Hi Tom,

Seems to me this conversation is drifting back and forth between objectives.

It started out to explore if a common method of smear could be found for purposes as Google, AWS, and Bloomberg are using it. As I understand it, the whole point there is to "hide" the Leap Second from the very many consumers because its infeasible to anticipate the Leap Second behavior of every device. Some of those may be ancient. It's used as a practical matter for keeping the systems stable and the timestamps as accurate as possible under the circumstances where the consumers cannot be ungraded en mass. The point is exactly to fake out the consumers so they don't choke. I think its a very good idea that systems do it the same way.

The conversation then moved to exploring once again some more ideal method of handling Leap Seconds by somehow smearing within the consumer. That might be OK for some purposes, but many applications just can't accept or tolerate any frequency shifts in the timebase. That's why GPS and PTP ignore date accuracy for machine and process control. They have to because there's no reliable way to account for date and time with Leap Seconds. In the video broadcast industry a frequency shift like a smear would be catastrophic and a technique like that just can't be considered. Frequency stability is fundamental.
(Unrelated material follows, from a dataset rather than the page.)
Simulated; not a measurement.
{"formula": "RbIF4", "space_group": "C2/c", "property": "relaxed structure and formation energy", "method": {"name": "r²SCAN", "program": "dft", "known_error": "On oxides and halides in our tests, it missed measured formation enthalpies by 0.07 eV per atom and volumes by 1% on average. Its competing phases and elements may have used any of our builds. Put on one zero, their energies agreed within 0.13 meV per atom in nine of ten, but about one magnetic run in fifty ended in another state."}, "notes": ["A learned potential took the relaxation's first steps, and DFT finished it. No distortion of lower symmetry was looked for, except any that an order of spins or orbitals brings, so the crystal may be unstable against one.", "The values with spin–orbit coupling rest on a further run, with no atom moved. All the others leave it out.", "The hull is built from a list of measured and predicted phases of these elements, in the same method. Most of those were relaxed by a learned potential and then loosely by DFT, which in a few left the potential's cell as it was.", "A label such as F1 counts that element's sites, in the structure's order.", "The formation energy is relative to bcc Rb, solid I₂ and F₂ molecules.", "The gap of a halide in r²SCAN is typically 25 to 35% too narrow, by our tests."], "caution": "Some of these results are doubtful; see the notes after them.", "structure": {"cell": {"a": 10.698, "b": 4.763, "c": 9.466, "beta": 97.92}, "sites": [["Rb", "4e", 0, 0.245, 0.25], ["I", "4c", 0.25, 0.25, 0], ["F", "8f", 0.0611, 0.2458, 0.9272], ["F", "8f", 0.2743, 0.4514, 0.3533]], "relaxed_in": "r²SCAN", "before_relaxation": {"source": "a calculated one from the Alexandria database", "space_group": "C2/c", "cell": {"a": 12.808, "b": 5.139, "c": 8.869, "beta": 107.84}, "sites": [["Rb", "4e", 0, 0.2324, 0.25], ["I", "4c", 0.25, 0.25, 0], ["F", "8f", 0.0833, 0.2163, 0.9682], ["F", "8f", 0.2159, 0.4368, 0.3511]]}}, "values": {"formation_energy_eV_per_atom": -2.018, "energy_above_hull_meV_per_atom": 26, "cohesive_energy_eV_per_atom": 2.94, "band_gap_eV": 3.57, "gap_is_direct": false, "least_direct_gap_eV": 3.74, "density_g_per_cm3": 4.01, "volume_Å3_per_atom": 19.91, "magnetic_order": "none", "formation_energy_with_spin_orbit_eV_per_atom": -2.017, "band_gap_with_spin_orbit_eV": 3.52, "least_direct_gap_with_spin_orbit_eV": 3.65, "dimensions_of_bonding": 3, "is_polar": false, "nearest_neighbours_Å": {"I–F": 2.03, "Rb–F": 2.9}, "neighbours": {"Rb": "10 F at 2.90 to 3.21 Å", "I": "4 F (2 at 2.03 and 2 at 2.04 Å) [IF₄ square]", "F1": "1 I at 2.04 Å and 3 Rb (1 at 2.90, 1 at 2.97 and 1 at 3.21 Å)", "F2": "1 I at 2.03 Å and 2 Rb at 3.07 and 3.12 Å"}, "lowest_mixture_of_other_formulas": [{"formula": "Rb2IF7", "space_group": "P-1", "share_of_atoms": 0.833, "formation_energy_eV_per_atom": -2.25, "structure_is_by_analogy": true}, {"formula": "IF5", "space_group": "C2/c", "share_of_atoms": 0.1, "formation_energy_eV_per_atom": -1.686, "structure_is_from": "the Materials Project"}, {"formula": "I2", "share_of_atoms": 0.067}], "energy_above_that_mixture_meV_per_atom": 26}, "notes_on_the_results": {"notes": ["The crystal's relaxation moved far from the starting structure.", "Another structure of this formula, one from Alexandria in space group C2/c too but with its atoms arranged differently, lies 6 meV per atom above the crystal.", "No moments survive from a start with parallel spins.", "The band gap is indirect, from a point near k = (0, 0.6, 0) to the zone-boundary point k = (1, 0, 0). The least direct gap lies at a point near k = (0.72, 0.36, 0.13). Here k is in the reciprocal axes of the conventional cell."]}, "run_times": {"relaxation_and_ground_state": ["The learned potential PET-MAD, first guess at the structure, which DFT may not use (12 atoms): 13 s on 4 vCPUs (AMD EPYC).", "r²SCAN single point, 3 runs (12 atoms): from 11 s (30 k-points) to 25 s (36 k-points, spin-polarised) on 4 vCPUs (Intel Xeon), summing to 54 s.", "r²SCAN relaxation (12 atoms, 36 k-points, 14 steps): 48 s on 4 vCPUs (Intel Xeon).", "r²SCAN relaxation (12 atoms, 50 k-points, 2 steps): 4 s on 16 vCPUs (AMD EPYC).", "r²SCAN single point with band energies (12 atoms, 50 k-points, bands at 90 k-points): 11 s on 16 vCPUs (Intel Xeon).", "r²SCAN single point with band energies (12 atoms, 50 k-points, bands at 44 k-points): 23 s on 4 vCPUs (Intel Xeon).", "r²SCAN+SOC single point with band energies (12 atoms, 30 k-points, bands at 14 k-points): 13 s on 16 vCPUs (Intel Xeon).", "Together these used 17 vCPU-minutes."]}}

There are fundamental irreconcilable conflicts between some ideal Leap Second compensated timescale, even if we could agree on what that might be, and the traditional 86400 second day based timescales. Even if a good set of well defined and deterministic specifications for handling Leap Seconds emerged it will be necessary to continue to support the existing vast infrastructure of 86400-day devices.
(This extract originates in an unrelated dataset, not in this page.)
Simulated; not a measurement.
{"formula": "Ba3RhPt6B2", "space_group": "R-3m", "property": "orbital make-up of the electronic states", "method": {"name": "r²SCAN, with Löwdin's projections of the states", "program": "our DFT code", "known_error": "In our tests on 61 crystals, our DFT code and VASP agreed within 0.05 eV on a centre and 1 point on a share nine times in ten, but another choice of orbitals often changes a share by 10 to 60% of itself, and typically moves a centre by 0.1 eV, or by 0.3 for an early metal's d and 0.7 for a metal's p."}, "notes": ["Our DFT code projects the states on free atoms' orbitals, made orthogonal by Löwdin's method, and our own script averages over energy, so counts and shares are approximate.", "A shell's centre is the mean energy of the middle 80% of its filled states, over all its element's atoms, and its marks are the means around their 10% and 90% points. Its count includes its share of the bonds, so a formally empty shell has one too.", "Energies are from the Fermi level, and states are counted down to −12 eV, or −17 for Ba 5p and B 2p. A shell may have gaps between its marks, so its centre is a mean and needn't be a level. Weight in a distant band can pull a mark far out, and the centre too.", "Densities of states are of both spins, and are converged to about 5%, except beside narrow peaks and in dips. Those at the Fermi level are averaged over about 0.1 eV, so beside a steep edge they take in its tail.", "The rest of the states lies in shells that aren't named, such as most elements' outer s, or in no orbital, as between the atoms. Most metals' empty p shells aren't projected on, so their neighbours' counts and shares take in part of that weight.", "The empty d shell of Ba is projected on for the shares, and not for the counts.", "The d shell of Ba is wide enough to take in part of the neighbours' states, so its weight at the Fermi level can be too high.", "These states are calculated without spin–orbit coupling, which would split Ba 5p and Pt 5d."], "structure": {"cell": {"a": 5.686, "c": 23.678}, "sites": [["Ba", "3a", 0, 0, 0], ["Ba", "6c", 0, 0, 0.1444], ["Rh", "3b", 0, 0, 0.5], ["Pt", "18h", 0.1634, 0.8366, 0.3964], ["B", "6c", 0, 0, 0.3301]], "relaxed_in": "r²SCAN", "starting_structure": "a calculated one from the Open Quantum Materials Database"}, "values": {"filled_shells": {"Ba 5p": {"electrons_per_atom": 5.9, "centre_eV": -13.39, "lower_mark_eV": -14.3, "upper_mark_eV": -11.5}, "Rh 4d": {"electrons_per_atom": 8.7, "centre_eV": -1.4, "lower_mark_eV": -3.2, "upper_mark_eV": -0.6}, "Pt 5d": {"electrons_per_atom": 9.0, "centre_eV": -3.52, "lower_mark_eV": -5.8, "upper_mark_eV": -1.7}, "B 2p": {"electrons_per_atom": 2.6, "centre_eV": -5.1, "lower_mark_eV": -7.5, "upper_mark_eV": -1.0}}, "states_at_the_fermi_level_per_eV_per_atom": 0.39, "mean_states_per_eV_per_atom_in_ranges_from_the_fermi_level": {"−1.5 to 0 eV": 0.71, "−0.3 to 0 eV": 0.38, "0 to 0.3 eV": 0.26, "0 to 1.5 eV": 0.36}, "shares_at_the_fermi_level_percent": {"Pt 5d": 29, "Rh 4d": 16, "Ba 5d": 15, "B 2p": 12, "the rest": 28}, "states_at_the_fermi_level_per_eV_per_atom_of_its_element": {"Ba 5d": 0.23, "Rh 4d": 0.75, "Pt 5d": 0.23, "B 2p": 0.28}}, "ground_state": {"method": "r²SCAN", "program": "our DFT code", "energy_above_hull_meV_per_atom": 76, "magnetic_order": "none"}, "notes_on_the_results": {"notes": ["Within 1.5 eV of the Fermi level the density of states, per eV and atom and averaged over about 0.1 eV, is highest (1.30) at −1.05 eV. It stays above half of that from −1.48 to −0.73 eV. Within 1.5 eV of the Fermi level it is lowest (0.21) at +0.25 eV."]}, "run_times": {"this_property": ["Our DFT code, r²SCAN single point with density of states, 2 runs (12 atoms, 8×8×8 k-mesh, 14×14×14 k-mesh for the density of states): 27 to 31 s each on 16 vCPUs (AMD EPYC).", "Of these, the runs added for the analysis of the shells (methods run: r²SCAN) used 7.2 vCPU-minutes.", "Of these, the runs added for the analysis of the Fermi level (methods run: r²SCAN) used 8.3 vCPU-minutes.", "A calculation may also rest on runs that weren't added for it."]}}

Smear has become part of that infastructure, and refining it seems like a very good idea to me. Its encouraging that representatives of Google have joined the conversation. It seems like this thread should stay on that topic and explore what Google has learned about the practical application of smear in their environments, what their challenges and objectives are and more detail on how they've handled them so far.

-Brooks



On 2016-09-28 11:31 AM, Tom Van Baak wrote:
NTP is designed to disseminate the SI second and a UTC timestamp. If you want a 
completely different timescale (e.g., UT1, or some smeared variant of UTC) it seems like 
this could be part of NTP, not some opaque hack below or above NTP so as to "fake 
out" ancient or hardcoded assumptions of NTP.

Is it really easier and wiser to propose a universal layer of kernel 
timekeeping hacks than to change how NTP works or how NTP is configured or how 
UTC is defined?

/tvb

----- Original Message -----
From: "Stephen Colebourne" <scolebou...@joda.org>
To: "Leap Second Discussion List" <leapsecs@leapsecond.com>
Sent: Wednesday, September 28, 2016 7:40 AM
Subject: Re: [LEAPSECS] A standard for leap second smearing


On 28 September 2016 at 14:39, Tony Finch <d...@dotat.at> wrote:
Steve Summit <scs...@eskimo.com> wrote:
Me, I'd very much rather *not* add this sort of thing to (say)
NTP, because NTP doesn't have a problem with leap seconds.
This does seem true - hacking ntp feels like the wrong solution.

Except that every leap second is screwed up by a large proportion of NTP
servers...
True. But there are far fewer ntp servers than installations of an OS
kernel. So, it should be a more tractable problem to fix.